$T^n=1$ then the vector space has $T-$eigenvectors. I have been working on this problem:-
Let $T:V\rightarrow V$ be a linear transformation on an $n$-dimensional vector space $V$ over $\mathbb{C}$ such that $T^{n}=1$. Prove that $V$ has a basis of $T-$eigenvectors. 
I feel I need to use idea of diagonalizable of linear transformation but not sure how wisely to used. any idea will appreciated.
 A: The minimal polynomial of $T$ divides $x^n - 1$. Over $\mathbb{C}$, the polynomial $x^n - 1$ splits into $n$ distinct linear factors and thus the minimal polynomial of $T$ also splits into distinct linear factors implying that $T$ is diagonalizable.
____
Activities:
A. List, in order, every expression enclosed in dollar signs in the sentence of the eigenvector thread that begins with "Let" and ends with "such that $T^{n}=1$."
B. According to the eigenvector thread, which polynomial does the minimal polynomial of $T$ divide?

Data excerpt:
____
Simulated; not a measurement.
{"formula": "Cu2ZnSnSe4", "space_group": "I-42m", "property": "the optical frequencies, with the atoms that move in each", "method": {"name": "lattice dynamics at Γ, starting from the crystal as relaxed in rVV10", "program": "VASP 6.6.1", "run_in": "rVV10", "as_run": ["VASP calculated the vibrations at Γ from displacements in rVV10, for the relaxed crystal."], "in_general": "The harmonic frequencies at the zone centre of the primitive cell are calculated in the ground state's own method and magnetic order, for a metal or an insulator. They leave out the longitudinal shift, anharmonicity and the rest of the zone, so they can't show that a crystal is stable. Against 15 or more crystals' measurements, r²SCAN's and HSE06's highest frequency was typically 2 or 3% off, more if soft. Our DFT code gives the force constants, or VASP the forces on displaced atoms, from which our own scripts take them. The scripts impose the crystal's symmetry and the acoustic sum rule, and find the modes."}, "notes": ["VASP calculated the vibrations at Γ from displacements in rVV10, for the relaxed crystal."], "values": {"lowest_optical_vibration_at_Γ_in_cm⁻¹": 52, "highest_vibration_at_Γ_without_the_longitudinal_shift_in_cm⁻¹": 208}, "structure": {"cell": {"a": 5.8, "c": 11.605}, "sites": [["Cu", "4d", 0, 0.5, 0.25], ["Zn", "2a", 0, 0, 0], ["Sn", "2b", 0, 0, 0.5], ["Se", "8i", 0.2398, 0.2398, 0.1354]], "relaxed_in": "rVV10", "starting_structure": "a calculated one from the Materials Project"}, "notes_on_the_results": {"notes": ["Optical vibrations at Γ in cm⁻¹, each with the element that has the largest share of its kinetic energy: 52 (×2, 36% Se), 56 (75% Cu), 72 (34% Sn), 78 (×2, 36% Se), 139 (79% Cu), 143 (×2, 60% Cu), 156 (100% Se), 165 (100% Se), 171 (×2, 49% Se), 173 (100% Se), 182 (×2, 64% Se), 191 (75% Se), 197 (×2, 60% Se), 203 (50% Zn), 208 (57% Se).", "Each element's frequency in cm⁻¹, if one of its atoms moved in every primitive cell, all in step, with the other atoms held, as a root mean square over sites and directions: Cu 123, Zn 139, Sn 140 and Se 154. The root mean square of all the frequencies at Γ, with the three acoustic ones as zero, is 143 cm⁻¹."], "on_the_method": {"caveats": ["This is the stannite ordering. Neutron studies find the kesterite ordering, with Cu and Zn partly mixed."]}}, "run_times": {"this_calculation": ["VASP, rVV10 forces in one displaced cell for Γ phonons, 10 runs (8 atoms, 432 k-points): 2.3 to 7.2 min each on 16 vCPUs, summing to 47 min."]}}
____
Problem solutions:
A.
- $T:V\rightarrow V$
- $n$
- $V$
- $\mathbb{C}$
- $T^{n}=1$

B. $x^n - 1$